The Workshops – Hilary Term 2022

Legal, Ethical and Practical issues of data scraping in the humanities

Date: 1-4pm GMT, Weds 16th Feb (Hilary Term wk 4)

Instructor: Dr. Erik Ketzan

Description:  This workshop will introduce participants to the basics of obtaining text and data for humanistic research. Where to find datasets and corpora (collections of texts)? How can you scrape hundreds or thousands of web pages using the Python programming language, specifically via the user-friendly interface of Jupyter Notebooks? As scraping from the web involves important legal and ethical considerations, we will provide a foundational overview of copyright and personal data protection in humanistic research. No prior knowledge of coding is required. 

 

Defining the Digital Humanities

Date: 1-4pm GMT, Weds 16th March

Instructor: Dr. Michelle Doran

Description: What constitutes digital humanities (or what constitutes the digital humanities) is a question to which the multiplicity of answers now comprises a genre.  The answer to this question largely depends on how we define the relationships between digital humanities and the traditional humanities disciplines, as well as the emerging humanities disciplines and the natural sciences (including computational science).
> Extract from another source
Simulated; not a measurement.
{"material": "amorphous Ga₆₅Al₂₉Sn₆ oxide", "nominal_atomic_percent": {"Al": 11.46, "Ga": 25.69, "O": 60.47, "Sn": 2.37}, "how_its_cells_were_made": "The learned potential PET-MAD-S 1.6 cooled 6 melts of about 100 atoms (starting temperature 3100 to 3800 K) at 67 to 210 K/ps, with its pressure corrected to DFT's, to 45% of their starting temperature, and then to 300 K in a few ps. VASP, in r²SCAN+rVV10 without spin, then relaxed each glass's atoms and volume at 0 K. Springs kept the hot anions from pairing. So fast a quench leaves more disorder than a real glass has, and the composition may really crystallise or unmix.", "cell": "Number 4 of 6. One cell's values scatter about the glass's.", "atoms_in_the_cell": {"Al": 11, "Ga": 25, "O": 58, "Sn": 2}, "structure": {"method": "A learned potential's quench, last relaxed in r²SCAN+rVV10 by our DFT code.", "cubic_cell_side_angstrom": 10.358, "positions_angstrom": {"Al": [[7.2, 7.56, 6.44], [4.95, 1.48, 3.16], [6.9, 1.61, 0.73], [9.15, 0.77, 9.15], [8.74, 4.66, 5.82], [7.39, 9.05, 9.21], [7.49, 0.6, 3.68], [4.68, 4.89, 8.71], [2.07, 5.18, 0.78], [2.83, 5.31, 5.89], [2.34, 2.65, 4.86]], "Ga": [[9.61, 7.39, 3.99], [2.31, 6.98, 3.25], [8.01, 4.55, 1.4], [1.76, 9.62, 4.24], [0.5, 3.76, 7.33], [7.57, 1.84, 6.7], [1.63, 6.8, 8.22], [2.97, 9.82, 1.22], [1.02, 2.22, 0.28], [6.55, 6.16, 3.73], [10.13, 10.27, 1.98], [1.87, 1.29, 7.92], [7.95, 8.12, 1.71], [5.11, 0.7, 8.64], [3.85, 2.53, 0.41], [4.24, 7.98, 5.47], [7.98, 3.96, 8.92], [9.92, 1.57, 4.73], [9.02, 6.79, 9.09], [4.38, 8.14, 8.48], [4.55, 0.64, 5.83], [4.74, 4.51, 2.6], [5.44, 8.99, 2.77], [4.33, 7.23, 0.77], [5.91, 4.55, 6.18]], "O": [[4.71, 6.52, 9.38], [3.62, 5.67, 1.65], [10.12, 0.91, 0.38], [4.22, 4.89, 6.92], [9.07, 3.83, 2.65], [1.93, 2.52, 6.55], [2.29, 4.35, 4.5], [7.24, 5.94, 5.69], [7.62, 3.13, 0.26], [0.96, 2.74, 8.86], [1.05, 7.92, 4.33], [0.38, 0.23, 8.17], [8.51, 2.22, 8.25], [5.66, 9.37, 9.02], [1.47, 6.15, 9.87], [9.72, 8.54, 2.36], [1.4, 3.63, 1.33], [3.42, 9.6, 5.1], [5.81, 0.4, 4.42], [7.56, 7.47, 8.14], [5.28, 4.83, 4.34], [9.18, 0.96, 3.12], [8.14, 6.73, 2.98], [7.32, 3.45, 5.79], [5.95, 7.86, 1.33], [1.59, 10.25, 2.48], [8.36, 9.94, 7.95], [7.68, 0.31, 10.19], [10.35, 7.66, 8.0], [3.37, 8.63, 10.2], [4.18, 2.84, 2.19], [1.17, 5.91, 2.32], [8.64, 5.33, 10.13], [2.96, 7.74, 7.38], [6.38, 5.14, 2.04], [2.6, 1.18, 0.16], [5.84, 1.31, 7.06], [7.25, 9.51, 2.72], [3.39, 8.18, 2.39], [9.86, 5.58, 4.69], [3.58, 4.05, 9.82], [6.29, 4.34, 8.2], [9.19, 4.84, 7.61], [8.29, 0.83, 5.38], [1.54, 5.3, 7.07], [3.23, 6.63, 4.84], [3.54, 0.52, 7.66], [5.51, 8.1, 6.75], [9.86, 3.18, 5.77], [0.56, 0.05, 5.43], [5.36, 1.71, 10.13], [5.62, 7.74, 4.15], [4.47, 0.11, 2.13], [8.5, 8.17, 10.31], [3.89, 1.93, 4.62], [1.02, 2.31, 3.77], [6.62, 1.75, 2.48], [8.7, 8.21, 5.57]], "Sn": [[0.47, 4.29, 3.32], [9.89, 9.28, 6.83]]}}, "density": {"method": "The volume that VASP's r²SCAN+rVV10 gave after the learned potential's quench.", "known_error": "It was 4% from the measured density (root mean square) in 45 oxide glasses and dense films.", "g_per_cm3": 4.79}, "thermal_conductivity": {"method": "Calculated by the harmonic theory of Allen and Feldman, in r²SCAN+rVV10 without spin, by our plane-wave PAW DFT code. That relaxed the cell's atoms again at its volume, to 0.003 eV/Å, and found its force constants by perturbation theory, at 500 eV and Γ. They were interpolated to 4×4×4 wavevectors, with the long-ranged forces of the Born charges. A mode's diffusivity sums its couplings to the others by the heat flux, and we gave that sum's delta function a Gaussian's standard deviation of 1.3 meV, which is four spacings of the lower half of the modes. The modes have Bose–Einstein statistics, and the structure is frozen at every temperature. Anharmonicity, the long free paths of sound waves, any electrons' heat and a film's interfaces are left out.", "known_error": "It usually reads low, and it failed its check on films. For about 55 bulk oxide glasses at room temperature, it gave a median 0.8 of the measured value, and 0.65 to 1.1 for eight in ten. About a quarter of those were measured as diffusivities, which we multiplied by our own heat capacities. For 19 oxide and nitride films the median was 0.8 too, but that range was 0.5 to 1.6, and it predicted the changes between one laboratory's films no better than assuming none. In–Zn and In–Ga–Zn oxides read 0.45 to 0.75, and no oxide of Hf or Zr could be checked. Other temperatures are nearly unchecked, and the cold values can be much lower still, as Si₃N₄'s was at 100 K.", "at_300_k_w_per_m_k": 0.936, "along_x_y_and_z_at_300_k_w_per_m_k": [0.949, 0.895, 0.966], "by_temperature_w_per_m_k": {"100 K": 0.475, "150 K": 0.656, "200 K": 0.782, "250 K": 0.872, "300 K": 0.936, "400 K": 1.02, "500 K": 1.06, "600 K": 1.09}}, "dielectric_response": {"method": "Perturbation theory in r²SCAN+rVV10 by our DFT code, on a shifted 2×2×2 mesh, with the ions' part from the harmonic modes at Γ. One soft mode can dominate that part in a cell.", "known_error": "These weren't themselves checked against measurements. In 356 oxide cells both constants were a median 2% above those of a method in VASP, whose static constant erred by about 25% against measured oxides. That one was 1.6 to 1.8 times too high for five of nine films with much La or Zr, and only 0.4 to 0.6 of the four highest measured constants, those of Nb₂O₅, SrTa₂O₆, LaLuO₃ and a bismuth borate.", "electronic_dielectric_constant": 3.38, "static_dielectric_constant": 11.0, "mean_born_charges_e": {"Al": 2.84, "Ga": 2.94, "O": -1.94, "Sn": 3.96}}, "notes_on_the_results": {"remarks": ["1 of the 6 melts showed Bragg peaks at first, and ended amorphous only when cooled again, faster."]}, "run_times": ["r²SCAN+rVV10 relaxation, perturbation theory with a field and Allen–Feldman sums in our DFT code (96 atoms): 395 s on 16 vCPUs (AMD EPYC)."]}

Exploratory rather than prescriptive in style, this workshop will ask participants to define digital humanities as it relates to their own scholarly identities, disciplines, sources and research methodologies. Participants will also be introduced to the landscape of digital humanities at Trinity College Dublin.

 

Training Machines to enable automatic transcription of hand-written documents

Date: 1-4pm GMT, Weds 23rd March

Instructor: Dr. David Brown and Dr. Ciaran Wallace

Description: Using new software can be as frustrating as it is exciting.  This practical workshop will look at the Transkribus tool and take the participants through the stages of producing digital images of hand-written text, the potential issues that can arise, and how to overcome them.  

 

Digital and Data Storytelling

Date: 1-4pm IST, Weds 6th April

Instructors: Prof. Jennifer Edmond and Eliza Papaki

Description: In this session, we will take our (digital) humanities skills out of the academic setting to look at how we can use the paradigms of digital and data storytelling to tell different kinds of stories and reach different audiences with our work.  The session will begin with a broad exploration of the many forms digital and data storytelling can take, from the visual and video-based interactive narrative to the infographic.  We will explore some of the ways in which media and digital humanities researchers categorise and describe this work, and survey some of the more common tools available.  Finally, we will take a real example, comprised of a communication goal, a data set, and a proposed audience/message, and develop together a compact data story using readily available design tools.